Exercise brief: Locate the word "surface" in the data below, then copy every line that holds it.

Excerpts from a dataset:
----------

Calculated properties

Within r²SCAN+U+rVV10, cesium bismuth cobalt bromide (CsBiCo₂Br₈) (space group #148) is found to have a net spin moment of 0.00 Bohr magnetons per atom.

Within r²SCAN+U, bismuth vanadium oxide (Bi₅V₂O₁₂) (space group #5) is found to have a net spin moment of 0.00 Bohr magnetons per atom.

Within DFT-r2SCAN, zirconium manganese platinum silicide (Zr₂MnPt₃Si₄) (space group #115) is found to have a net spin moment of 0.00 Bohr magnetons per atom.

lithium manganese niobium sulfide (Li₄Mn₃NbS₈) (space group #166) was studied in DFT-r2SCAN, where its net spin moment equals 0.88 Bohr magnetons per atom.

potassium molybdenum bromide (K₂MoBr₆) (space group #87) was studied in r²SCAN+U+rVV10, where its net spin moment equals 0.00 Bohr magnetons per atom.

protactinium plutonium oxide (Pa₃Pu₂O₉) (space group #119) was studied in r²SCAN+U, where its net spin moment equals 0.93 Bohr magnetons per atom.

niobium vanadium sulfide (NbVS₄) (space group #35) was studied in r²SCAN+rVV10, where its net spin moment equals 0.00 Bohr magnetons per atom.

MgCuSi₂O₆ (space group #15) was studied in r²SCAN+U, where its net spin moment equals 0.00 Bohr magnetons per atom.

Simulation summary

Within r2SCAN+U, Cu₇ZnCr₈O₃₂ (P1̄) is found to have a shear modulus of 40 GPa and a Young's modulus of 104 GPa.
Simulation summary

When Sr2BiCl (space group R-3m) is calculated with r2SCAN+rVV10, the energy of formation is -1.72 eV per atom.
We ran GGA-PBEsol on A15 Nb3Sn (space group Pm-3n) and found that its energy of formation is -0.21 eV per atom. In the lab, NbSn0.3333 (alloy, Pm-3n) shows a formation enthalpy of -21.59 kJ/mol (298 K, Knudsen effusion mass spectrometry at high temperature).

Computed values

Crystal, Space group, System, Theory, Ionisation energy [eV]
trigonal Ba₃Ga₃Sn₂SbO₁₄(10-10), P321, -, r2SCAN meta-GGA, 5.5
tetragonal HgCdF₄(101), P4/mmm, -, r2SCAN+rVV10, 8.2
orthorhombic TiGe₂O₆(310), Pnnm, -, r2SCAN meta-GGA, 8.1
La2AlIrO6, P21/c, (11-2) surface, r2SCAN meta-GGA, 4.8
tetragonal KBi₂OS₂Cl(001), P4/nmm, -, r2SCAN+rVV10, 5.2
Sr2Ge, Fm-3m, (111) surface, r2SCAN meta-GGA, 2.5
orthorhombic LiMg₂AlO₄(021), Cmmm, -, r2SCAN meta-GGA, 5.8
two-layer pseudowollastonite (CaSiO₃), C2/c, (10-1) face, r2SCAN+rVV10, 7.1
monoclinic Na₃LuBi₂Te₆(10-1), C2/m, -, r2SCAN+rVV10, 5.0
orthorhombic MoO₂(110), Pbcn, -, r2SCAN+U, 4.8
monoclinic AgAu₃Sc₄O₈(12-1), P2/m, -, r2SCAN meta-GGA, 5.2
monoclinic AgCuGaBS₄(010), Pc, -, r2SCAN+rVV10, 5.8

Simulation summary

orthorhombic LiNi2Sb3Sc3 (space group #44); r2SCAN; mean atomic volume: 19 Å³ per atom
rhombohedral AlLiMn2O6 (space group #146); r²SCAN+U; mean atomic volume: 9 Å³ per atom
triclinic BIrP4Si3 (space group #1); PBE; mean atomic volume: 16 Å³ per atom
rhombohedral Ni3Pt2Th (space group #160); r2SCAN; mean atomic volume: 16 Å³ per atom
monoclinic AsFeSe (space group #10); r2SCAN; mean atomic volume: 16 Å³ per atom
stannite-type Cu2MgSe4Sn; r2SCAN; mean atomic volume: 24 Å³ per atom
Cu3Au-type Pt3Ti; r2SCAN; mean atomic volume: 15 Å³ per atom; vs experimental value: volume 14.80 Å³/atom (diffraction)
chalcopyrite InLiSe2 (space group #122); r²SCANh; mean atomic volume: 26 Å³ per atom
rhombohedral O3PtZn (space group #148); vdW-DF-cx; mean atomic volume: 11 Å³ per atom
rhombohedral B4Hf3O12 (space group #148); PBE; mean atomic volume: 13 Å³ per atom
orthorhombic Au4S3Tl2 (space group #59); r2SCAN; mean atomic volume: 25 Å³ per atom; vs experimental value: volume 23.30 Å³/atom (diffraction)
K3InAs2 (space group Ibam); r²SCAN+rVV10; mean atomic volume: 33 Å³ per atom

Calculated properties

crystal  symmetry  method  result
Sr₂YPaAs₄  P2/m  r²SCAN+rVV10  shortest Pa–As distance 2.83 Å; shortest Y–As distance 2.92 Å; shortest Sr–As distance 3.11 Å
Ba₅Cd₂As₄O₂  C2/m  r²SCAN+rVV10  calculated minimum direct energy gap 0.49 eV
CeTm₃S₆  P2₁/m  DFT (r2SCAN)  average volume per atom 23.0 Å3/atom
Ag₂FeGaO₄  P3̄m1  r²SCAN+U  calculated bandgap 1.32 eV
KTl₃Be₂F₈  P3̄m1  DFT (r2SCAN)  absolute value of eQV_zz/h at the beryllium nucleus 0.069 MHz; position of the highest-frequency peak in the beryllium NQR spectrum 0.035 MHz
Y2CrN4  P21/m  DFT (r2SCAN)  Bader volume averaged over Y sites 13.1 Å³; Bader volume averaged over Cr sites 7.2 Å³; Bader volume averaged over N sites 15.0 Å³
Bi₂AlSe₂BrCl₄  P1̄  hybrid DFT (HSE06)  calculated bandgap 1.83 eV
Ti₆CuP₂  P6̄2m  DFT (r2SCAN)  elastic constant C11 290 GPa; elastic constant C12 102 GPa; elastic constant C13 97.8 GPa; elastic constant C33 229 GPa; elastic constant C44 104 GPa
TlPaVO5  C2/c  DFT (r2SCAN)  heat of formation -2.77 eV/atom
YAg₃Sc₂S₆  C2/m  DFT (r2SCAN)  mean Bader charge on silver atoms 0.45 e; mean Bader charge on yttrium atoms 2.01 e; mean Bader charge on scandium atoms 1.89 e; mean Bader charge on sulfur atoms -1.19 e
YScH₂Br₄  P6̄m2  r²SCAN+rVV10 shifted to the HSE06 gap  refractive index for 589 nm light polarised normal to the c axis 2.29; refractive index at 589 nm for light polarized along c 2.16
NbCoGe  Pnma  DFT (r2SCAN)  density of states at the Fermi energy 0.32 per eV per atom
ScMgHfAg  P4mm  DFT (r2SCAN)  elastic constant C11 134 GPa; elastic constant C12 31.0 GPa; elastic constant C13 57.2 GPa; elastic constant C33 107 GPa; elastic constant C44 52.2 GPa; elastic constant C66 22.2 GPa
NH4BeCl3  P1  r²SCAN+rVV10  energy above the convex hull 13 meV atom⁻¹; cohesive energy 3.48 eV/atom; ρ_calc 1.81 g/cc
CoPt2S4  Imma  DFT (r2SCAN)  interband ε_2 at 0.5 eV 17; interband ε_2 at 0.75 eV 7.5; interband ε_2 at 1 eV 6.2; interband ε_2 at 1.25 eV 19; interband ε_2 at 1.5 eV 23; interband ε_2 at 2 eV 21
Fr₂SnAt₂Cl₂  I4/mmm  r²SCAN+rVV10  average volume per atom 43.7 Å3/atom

----------

Reply:
La2AlIrO6, P21/c, (11-2) surface, r2SCAN meta-GGA, 4.8
Sr2Ge, Fm-3m, (111) surface, r2SCAN meta-GGA, 2.5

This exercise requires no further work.